Posts Tagged ‘Venice’

Wandering: Rome, Venice, and Middle Earth

April 3, 2019
  • The wonderful Joseph Epstein, who is making more hay of his Roman reading project than I am, writes charmingly of the life of Julius Caesar, whom he, rather cheekily, calls Big Julie.
  • Speaking of Rome, William Edmund Fahey writes a thoughtful meditation on the city by way of an introduction to Hawthorne’s final, Roman novel The Marble Faun. By such means does the reading list increment.
  • It might seem incredible, but not everybody likes visiting Rome, or indeed the other great Italian cities. Some people even complain.
  • Although even I might complain, at least once, if I went to Venice and found it flooded. Having unburdened myself, I hope I would find a way to enjoy the watery wonderland.
  • Bradley Birzer reviews, appreciatively, The Fall of Gondolin, the most recent volume in which Christopher Tolkien, in a continuing labour of “love and piety”, has brought his father’s unfinished writing to print.

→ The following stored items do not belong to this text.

DFT results

tetragonal V₃B₂ in P4/mbm, #127, point defect F_B, 1 in 12 by r2SCAN -> density of states within about 0.4 eV of the Fermi energy 0.386 states/eV per atom
β-InSe in P63/mmc, C substituting for In, 1 in 16 by HSE06+D3(BJ) (remark: doubtful: it includes the strain energy of another functional's geometry) -> energy of substitution 5.63 eV
orthorhombic lithium permanganate in Cmcm, #63 by HSE06 -> calculated largest Eg near the Fermi energy 2.840 eV, calculated electronic gap between occupied and empty levels 2.840 eV
triclinic BaSr₂CrF₈ in P1̄, #2, point defect Cuᵢ⁰, 36-atom cell by r2SCAN -> total magnetization of the cell 11 Bohr magnetons, highest spin moment of any atom 3.248 Bohr magnetons
B1 scandium mononitride by AM05 -> density of states within about 0.4 eV of the Fermi energy 0.043 states/eV per atom
cubic IrRh₃ in Pm3̄m, #221, (111) surface, 6.6 Å film by HSE06 -> work function φ 5.00 eV
tetragonal LaNi₂BiSb in P4/nmm, #129, (100) surface, 9.1 Å film by PBEsol -> density of states within about 0.2 eV of the Fermi energy 0.641 states/eV per atom
orthorhombic BeGeN₂ in Pna2₁, #33, (100) surface, 12.9 Å film by HISS -> VBM depth below vacuum 6.62 eV
hexagonal NaY₃SiS₇ in P6₃, #173, point defect Naᵢ⁰, 24-atom cell, from the pure elements by SCAN (remark: doubtful: it includes the strain energy of another functional's geometry) -> defect formation enthalpy ΔHf 1.76 eV
triclinic NaHg₅S₆ in P1, #1, far pair by LDA (remark: doubtful: it includes the strain energy of another functional's geometry) -> pair binding energy (negative = bound) -0.127 eV
orthorhombic PuOsB₄ in Cmmm, #65, (010) surface, 4.7 Å film by LDA (remark: not the ground state) -> magnetization M 0.66 Bohr magnetons per atom
cubic lithium magnesium nitride in F4̄3m, #216, (110) surface, 8.8 Å film by GW (G₀W₀@r2SCAN) -> calculated smallest direct gap 2.997 eV; vs measured: bulk LiMgN (alloy, Fm-3m): band gap 3.2 eV (photoacoustic spectroscopy)
Cs2K2CdAsP in R3m by mBEEF -> hole eff. mass (directional harmonic avg.) 1.677 m_e, energy of mixing ΔE_mix (reference states: Cs₂K₂CdP₂ and Cs₂K₂CdAs₂, both in space group R3̄m) 0.831 meV per atom
stannite Cu₂CdGeTe₄, point defect Ag_Cu, 1 in 8 by evGW0@r2SCAN (remark: doubtful) -> calculated largest Eg near the Fermi energy 0.270 eV
trigonal Nb₃V₄Sn₂ in P3̄m1, #164, (112̄0) surface, 9.0 Å film by HSE06 (remark: doubtful: it includes the strain energy of another functional's geometry) -> surface energy σ 2.04 J/m2
trigonal Ta₃W₂Mo in P3m1, #156, (112̄0) surface, 9.1 Å film by HSE06 (remark: doubtful: it includes the strain energy of another functional's geometry) -> surface energy σ 3.01 J/m2
tetragonal HfAuAg in P4/nmm, #129 by r2SCAN -> E_form -0.34 eV per atom
rhombohedral Y₂PTe in R3̄m, #166, point defect As_P, 7.69% As by optB88-vdW -> density of states within about 0.4 eV of the Fermi energy 0.363 states/eV per atom
monoclinic Ga₃P₂Sb in Cm, #8 by PBEsol -> volume 22.6 Å^3/atom
orthorhombic cesium copper tribromide in C222₁, #20 by B3LYP -> calculated largest Eg near the Fermi energy 3.229 eV, calculated electronic gap between occupied and empty levels 1.107 eV; vs measured: band gap 1.8 eV (orthorhombic, face-sharing octahedral dimers, powder, 300 K, diffuse reflectance UV-Vis)
MgNiP2O7 in C2, neutral O vacancy (site 3 of 4), 33-atom cell, from the pure elements by HSE06 (remark: doubtful: it includes the strain energy of another functional's geometry) -> defect formation enthalpy ΔHf 4.47 eV
orthorhombic V₂MoGe₆ in C222, #21, (001) surface, 6.6 Å film by PBEsol -> calculated E_gap 0.00 eV
triclinic AgSe₂O₅ in P1̄, #2, point defect Cuᵢ⁰, 32-atom cell, from the pure elements by r2SCAN+D3(BJ) (remark: doubtful: it includes the strain energy of another functional's geometry) -> defect formation enthalpy ΔHf -0.35 eV
KHfS2 in R-3m by PBEsol -> volume 21.2 Å^3/atom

I hadn’t thought to read it, but I’m re-considering.
  • At the New Yorker, Bob Moser writes a scathing exposé of the Southern Poverty Law Center, a “marketing tool for bilking gullible Northern liberals” that has excelled at finding “hate groups” where the rest of us saw only their political opponents.
  • Finally, Terry Teachout writes, also appreciatively, about the music of Chopin.